Since all rivers and streams in the States are fringed with trees, it is difficult to describe how strange some of our Western water-ways appeared without so much as a border of shrubs or reeds. In looking over the country, as we ascended to a divide higher than the rest, the stream lay before us, winding on in the curving lines of our own Eastern rivers, but for miles and miles not a vestige of green bordered the banks. It seemed to me for all the world like an eye without an eyelash. It was strange, unnatural, weird. The white alkali was the only border, and that spread on into the scorched brown grass, too short to protect the traveler from the glare that was heightened by the sun in a cloudless sky. A tree was often a landmark, and was mentioned on the insufficient maps of the country, such as "Thousand-mile Tree," a name telling its own story; or, "Lone Tree," known as the only one within eighty miles, as was the one in Dakota, where so many Indians buried their dead.

What made those thirsty marches a thousand times worse was the alluring, aggravating mirage. This constantly deceived even old campaigners, and produced the most harrowing sort of illusions. Such a will-o'-the-wisp, too! for, as we believed ourselves approaching the blessed water, imagined the air was fresher, looked eagerly and expectantly for the brown, shriveled grass to grow green, off floated the deluding water farther and farther away.

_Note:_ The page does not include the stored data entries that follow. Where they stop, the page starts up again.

Relaxed structures: P63/mmc Li3As(0001) on F-43m AlSb(111)B

4 cells of Li3As(0001) on 4 of AlSb(111)B, with [2-1-10] along [10-1]; the film is strained by +0.3% and +0.3% in the plane and +0.2% along its normal. The learned potential PET-MAD placed the film on the substrate, for up to three pairs of terminations. DFT then relaxed up to 6 Å on each side of the interface, with the rest of the substrate held and the rest of the film rigid, and the same atoms of each slab alone.

The interface (28 Al, 24 As, 72 Li and 28 Sb atoms), relaxed in r2SCAN+rVV10:
152
Lattice="8.7189 0 0 4.3594 7.5508 0 0 0 60.48" pbc="T T F"
Sb 2.45 3.615 7.45
Sb 4.366 0.295 7.452
Al 8.725 2.696 7.494
Sb 6.287 3.62 7.452
Al 6.704 6.192 7.491
Al 10.739 6.187 7.498
Sb 4.363 7.543 7.585
Al 4.37 0.004 10.138
Al 2.187 3.78 10.136
Al 6.548 3.781 10.137
Al 0.009 0.005 10.293
Sb 2.207 1.273 11.101
Sb 6.532 1.274 11.101
Sb 4.367 5.019 11.1
Sb 8.728 5.04 11.078
Al 2.18 1.258 13.755
Al 6.539 1.258 13.755
Al 4.359 5.034 13.755
Al 8.719 5.034 13.755
Sb 4.359 2.517 14.645
Sb 8.719 2.517 14.645
Sb 6.539 6.292 14.645
Sb 10.899 6.292 14.645
Al 4.359 2.517 17.315
Al 8.719 2.517 17.315
Al 6.539 6.292 17.315
Al 10.899 6.292 17.315
Sb 0 0 18.205
Sb 4.359 0 18.205
Sb 2.18 3.775 18.205
Sb 6.539 3.775 18.205
Al 0 0 20.874
Al 4.359 0 20.874
Al 2.18 3.775 20.874
Al 6.539 3.775 20.874
Sb 2.18 1.258 21.764
Sb 6.539 1.258 21.764
Sb 4.359 5.034 21.764
Sb 8.719 5.034 21.764
Al 2.18 1.258 24.434
Al 6.539 1.258 24.434
Al 4.359 5.034 24.434
Al 8.719 5.034 24.434
Sb 4.359 2.516 25.316
Sb 8.72 2.516 25.318
Sb 6.539 6.294 25.316
Sb 10.899 6.293 25.299
Al 10.899 6.284 27.941
Al 4.31 2.483 27.973
Al 8.763 2.487 27.977
Al 6.538 6.345 27.973
Sb 6.537 3.775 28.861
Sb 10.9 3.783 29.024
Sb 8.739 7.536 29.021
Sb 13.061 7.54 29.021
Li 10.913 6.246 30.728
Li 3.993 2.274 30.874
Li 9.09 2.28 30.884
Li 6.536 6.791 30.853
Al 6.54 3.788 31.553
Li 2.184 3.777 32.111
Li 8.751 7.527 32.124
Li 13.052 7.533 32.13
As 2.187 1.251 32.586
As 6.551 1.457 32.574
As 4.523 4.942 32.582
As 8.568 4.932 32.582
Li 4.233 2.437 33.679
Li 8.862 2.439 33.685
Li 10.913 6.262 33.708
Li 6.548 6.435 33.669
Li 6.543 3.764 34.043
Li 2.19 1.244 35.143
Li 6.548 1.209 35.155
Li 4.337 5.045 35.165
Li 8.76 5.046 35.163
As 4.371 2.506 36.434
As 8.731 2.506 36.434
Li 2.191 3.764 36.434
Li 6.551 3.764 36.434
As 6.551 6.281 36.434
As 10.91 6.281 36.434
Li 4.371 7.54 36.434
Li 8.731 7.54 36.434
Li 2.191 1.248 37.72
Li 6.551 1.248 37.72
Li 4.371 5.023 37.72
Li 8.731 5.023 37.72
Li 4.371 2.506 39.027
Li 8.731 2.506 39.027
Li 6.551 6.281 39.027
Li 10.91 6.281 39.027
As 2.191 1.248 40.314
As 6.551 1.248 40.314
Li 2.191 3.764 40.314
Li 6.551 3.764 40.314
As 4.371 5.023 40.314
As 8.731 5.023 40.314
Li 4.371 7.54 40.314
Li 8.731 7.54 40.314
Li 4.371 2.506 41.6
Li 8.731 2.506 41.6
Li 6.551 6.281 41.6
Li 10.91 6.281 41.6
Li 2.191 1.248 42.908
Li 6.551 1.248 42.908
Li 4.371 5.023 42.908
Li 8.731 5.023 42.908
As 4.371 2.506 44.194
As 8.731 2.506 44.194
Li 2.191 3.764 44.194
Li 6.551 3.764 44.194
As 6.551 6.281 44.194
As 10.91 6.281 44.194
Li 4.371 7.54 44.194
Li 8.731 7.54 44.194
Li 2.191 1.248 45.481
Li 6.551 1.248 45.481
Li 4.371 5.023 45.481
Li 8.731 5.023 45.481
Li 4.371 2.506 46.788
Li 8.731 2.506 46.788
Li 6.551 6.281 46.788
Li 10.91 6.281 46.788
As 2.191 1.248 48.074
As 6.551 1.248 48.074
Li 2.191 3.764 48.074
Li 6.551 3.764 48.074
As 4.371 5.023 48.074
As 8.731 5.023 48.074
Li 4.371 7.54 48.074
Li 8.731 7.54 48.074
Li 4.367 2.506 49.354
Li 8.727 2.506 49.354
Li 6.547 6.282 49.354
Li 10.906 6.282 49.354
Li 2.188 1.245 50.613
Li 6.547 1.245 50.613
Li 4.368 5.021 50.613
Li 8.727 5.021 50.613
Li 2.191 3.763 51.844
Li 6.55 3.763 51.844
Li 4.37 7.539 51.844
Li 8.73 7.539 51.844
As 4.372 2.506 51.961
As 8.731 2.506 51.961
As 6.551 6.281 51.961
As 10.911 6.281 51.961
Li 2.193 1.248 53.105
Li 6.552 1.248 53.105
Li 4.372 5.023 53.105
Li 8.732 5.023 53.105

The strained slab of P63/mmc Li3As(0001) alone (24 As and 72 Li atoms), relaxed in r2SCAN+rVV10:
96
Lattice="8.7189 0 0 4.3594 7.5508 0 0 0 35.84" pbc="T T F"
Li 4.365 2.492 7.069
Li 8.725 2.492 7.069
Li 6.545 6.267 7.069
Li 10.905 6.267 7.069
As 2.188 1.232 8.212
As 6.548 1.232 8.212
As 4.368 5.007 8.212
As 8.728 5.007 8.212
Li 2.188 3.751 8.33
Li 6.548 3.751 8.33
Li 4.368 7.527 8.33
Li 8.728 7.527 8.33
Li 4.369 2.495 9.56
Li 8.729 2.495 9.56
Li 6.549 6.27 9.56
Li 10.908 6.27 9.56
Li 2.188 1.237 10.82
Li 6.548 1.237 10.82
Li 4.368 5.013 10.82
Li 8.727 5.013 10.82
As 4.367 2.498 12.1
As 8.726 2.498 12.1
Li 2.187 3.756 12.1
Li 6.546 3.756 12.1
As 6.546 6.273 12.1
As 10.906 6.273 12.1
Li 4.367 7.532 12.1
Li 8.726 7.532 12.1
Li 2.187 1.239 13.386
Li 6.546 1.239 13.386
Li 4.367 5.015 13.386
Li 8.726 5.015 13.386
Li 4.367 2.498 14.693
Li 8.726 2.498 14.693
Li 6.546 6.273 14.693
Li 10.906 6.273 14.693
As 2.187 1.239 15.98
As 6.546 1.239 15.98
Li 2.187 3.756 15.98
Li 6.546 3.756 15.98
As 4.367 5.015 15.98
As 8.726 5.015 15.98
Li 4.367 7.532 15.98
Li 8.726 7.532 15.98
Li 4.367 2.498 17.266
Li 8.726 2.498 17.266
Li 6.546 6.273 17.266
Li 10.906 6.273 17.266
Li 2.187 1.239 18.573
Li 6.546 1.239 18.573
Li 4.367 5.015 18.573
Li 8.726 5.015 18.573
As 4.367 2.498 19.86
As 8.726 2.498 19.86
Li 2.187 3.756 19.86
Li 6.546 3.756 19.86
As 6.546 6.273 19.86
As 10.906 6.273 19.86
Li 4.367 7.532 19.86
Li 8.726 7.532 19.86
Li 2.187 1.239 21.146
Li 6.546 1.239 21.146
Li 4.367 5.015 21.146
Li 8.726 5.015 21.146
Li 4.367 2.498 22.454
Li 8.726 2.498 22.454
Li 6.546 6.273 22.454
Li 10.906 6.273 22.454
As 2.187 1.239 23.74
As 6.546 1.239 23.74
Li 2.187 3.756 23.74
Li 6.546 3.756 23.74
As 4.367 5.015 23.74
As 8.726 5.015 23.74
Li 4.367 7.532 23.74
Li 8.726 7.532 23.74
Li 4.363 2.498 25.02
Li 8.722 2.498 25.02
Li 6.542 6.274 25.02
Li 10.902 6.274 25.02
Li 2.184 1.237 26.279
Li 6.543 1.237 26.279
Li 4.363 5.013 26.279
Li 8.723 5.013 26.279
Li 2.186 3.755 27.51
Li 6.546 3.755 27.51
Li 4.366 7.531 27.51
Li 8.725 7.531 27.51
As 4.367 2.498 27.627
As 8.726 2.498 27.627
As 6.547 6.273 27.627
As 10.906 6.273 27.627
Li 2.188 1.239 28.771
Li 6.548 1.239 28.771
Li 4.368 5.015 28.771
Li 8.727 5.015 28.771

The interface (28 Al, 24 As, 72 Li and 28 Sb atoms), relaxed in r2SCAN+rVV10:
152
Lattice="8.7189 0 0 4.3594 7.5508 0 0 0 61.44" pbc="T T F"
Sb 10.893 6.286 6.636
Al 10.906 4.044 8.331
Al 8.959 7.416 8.332
Al 12.836 7.406 8.321
Sb 2.177 1.254 8.856
Al 6.551 3.777 9.262
Sb 6.549 1.226 9.552
Sb 4.338 5.048 9.553
Sb 8.759 5.053 9.556
Al 2.179 1.258 11.82
Al 6.539 1.267 12.189
Al 4.367 5.029 12.19
Al 8.71 5.029 12.192
Sb 4.359 2.517 12.971
Sb 8.719 2.517 12.971
Sb 6.539 6.292 12.971
Sb 10.899 6.292 12.971
Al 4.359 2.517 15.64
Al 8.719 2.517 15.64
Al 6.539 6.292 15.64
Al 10.899 6.292 15.64
Sb 0 0 16.53
Sb 4.359 0 16.53
Sb 2.18 3.775 16.53
Sb 6.539 3.775 16.53
Al 0 0 19.2
Al 4.359 0 19.2
Al 2.18 3.775 19.2
Al 6.539 3.775 19.2
Sb 2.18 1.258 20.09
Sb 6.539 1.258 20.09
Sb 4.359 5.034 20.09
Sb 8.719 5.034 20.09
Al 2.18 1.258 22.759
Al 6.539 1.258 22.759
Al 4.359 5.034 22.759
Al 8.719 5.034 22.759
Sb 4.359 2.517 23.649
Sb 8.719 2.517 23.649
Sb 6.539 6.292 23.649
Sb 10.899 6.292 23.649
Al 4.372 2.519 26.328
Al 8.713 2.521 26.326
Al 6.544 6.278 26.326
Al 10.9 6.289 26.291
Sb 0.009 0 27.189
Sb 4.358 0.001 27.199
Sb 2.185 3.767 27.197
Sb 6.544 3.773 27.215
Al 10.906 4.681 29.688
Al 9.513 7.091 29.689
Al 12.301 7.093 29.676
Al 6.54 3.767 29.873
Sb 6.557 1.344 31.058
Sb 4.452 4.992 31.058
Sb 8.639 4.978 31.062
Li 10.878 3.791 32.815
Li 8.745 7.496 32.818
Li 12.978 7.479 32.813
Li 6.506 3.733 32.985
Li 6.538 1.233 34.1
Li 4.354 5.013 34.094
Li 8.725 5.015 34.097
Li 2.178 1.234 34.241
As 4.326 2.476 34.335
As 8.718 2.483 34.311
As 6.529 6.273 34.311
As 10.885 6.263 34.355
Li 10.876 3.759 35.532
Li 8.712 7.505 35.533
Li 13.03 7.498 35.525
Li 6.497 3.73 35.576
Li 4.329 2.475 36.898
Li 8.7 2.476 36.894
Li 6.515 6.259 36.896
Li 10.873 6.253 36.925
Li 2.152 1.218 38.187
Li 6.512 1.218 38.187
As 6.512 3.735 38.187
As 10.871 3.735 38.187
Li 4.332 4.994 38.187
Li 8.691 4.994 38.187
As 8.691 7.51 38.187
As 13.051 7.51 38.187
Li 4.332 2.477 39.473
Li 8.691 2.477 39.473
Li 6.512 6.252 39.473
Li 10.871 6.252 39.473
Li 6.512 3.735 40.781
Li 10.871 3.735 40.781
Li 8.691 7.51 40.781
Li 13.051 7.51 40.781
Li 2.152 1.218 42.067
Li 6.512 1.218 42.067
As 4.332 2.477 42.067
As 8.691 2.477 42.067
Li 4.332 4.994 42.067
Li 8.691 4.994 42.067
As 6.512 6.252 42.067
As 10.871 6.252 42.067
Li 6.512 3.735 43.354
Li 10.871 3.735 43.354
Li 8.691 7.51 43.354
Li 13.051 7.51 43.354
Li 4.332 2.477 44.661
Li 8.691 2.477 44.661
Li 6.512 6.252 44.661
Li 10.871 6.252 44.661
Li 2.152 1.218 45.947
Li 6.512 1.218 45.947
As 6.512 3.735 45.947
As 10.871 3.735 45.947
Li 4.332 4.994 45.947
Li 8.691 4.994 45.947
As 8.691 7.51 45.947
As 13.051 7.51 45.947
Li 4.332 2.477 47.234
Li 8.691 2.477 47.234
Li 6.512 6.252 47.234
Li 10.871 6.252 47.234
Li 6.512 3.735 48.541
Li 10.871 3.735 48.541
Li 8.691 7.51 48.541
Li 13.051 7.51 48.541
Li 2.152 1.218 49.828
Li 6.512 1.218 49.828
As 4.332 2.477 49.828
As 8.691 2.477 49.828
Li 4.332 4.994 49.828
Li 8.691 4.994 49.828
As 6.512 6.252 49.828
As 10.871 6.252 49.828
Li 6.508 3.735 51.108
Li 10.867 3.735 51.108
Li 8.687 7.511 51.108
Li 13.047 7.511 51.108
Li 4.329 2.474 52.367
Li 8.688 2.474 52.367
Li 6.508 6.25 52.367
Li 10.868 6.25 52.367
Li 2.151 1.217 53.597
Li 6.511 1.217 53.597
Li 4.331 4.992 53.597
Li 8.691 4.992 53.597
As 6.512 3.735 53.714
As 10.871 3.735 53.714
As 8.692 7.51 53.714
As 13.051 7.51 53.714
Li 4.333 2.477 54.858
Li 8.693 2.477 54.858
Li 6.513 6.252 54.858
Li 10.873 6.252 54.858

As I try to write something of the sacrifices of the soldier, who will not speak of himself, and for whom so few have spoken, there comes to me another class of heroes, for whom my husband had such genuine admiration, and in whose behalf he gave up his life--our Western pioneer. A desperate sort of impatience overcomes me when I realize how incapable I am of paying them proper tribute. And yet how fast they are passing away, with no historians! and hordes of settlers are sweeping into the western States and Territories, quite unmindful of the soldiers and frontiersmen, who fought, step by step, to make room for the coming of the over-crowded population of the East. My otherwise charming journeys West now are sometimes marred by the desire I feel for calling the attention of the travelers, who are borne by steam swiftly over the Plains, to the places where so short a time since men toilsomely traveled in pursuit of homes. I want to ask those who journey for pleasure or for a new home, if they realize what men those were who took their lives in their hands and prepared the way.[H] Their privations are forgotten, or carelessly ignored, by those who now go in and possess the land. The graphic pens of Bret Harte and others, who have written of the frontier, arrest the attention of the Eastern man, and save from oblivion some of the noble characters of those early days. Still, these poets naturally seized for portraiture the picturesque, romantic characters who were miners or scouts--the isolated instances of desperate men who had gone West from love of adventure, or because of some tragic history in the States, that drove them to seek forgetfulness in a wild, unfettered existence beyond the pale of civilization.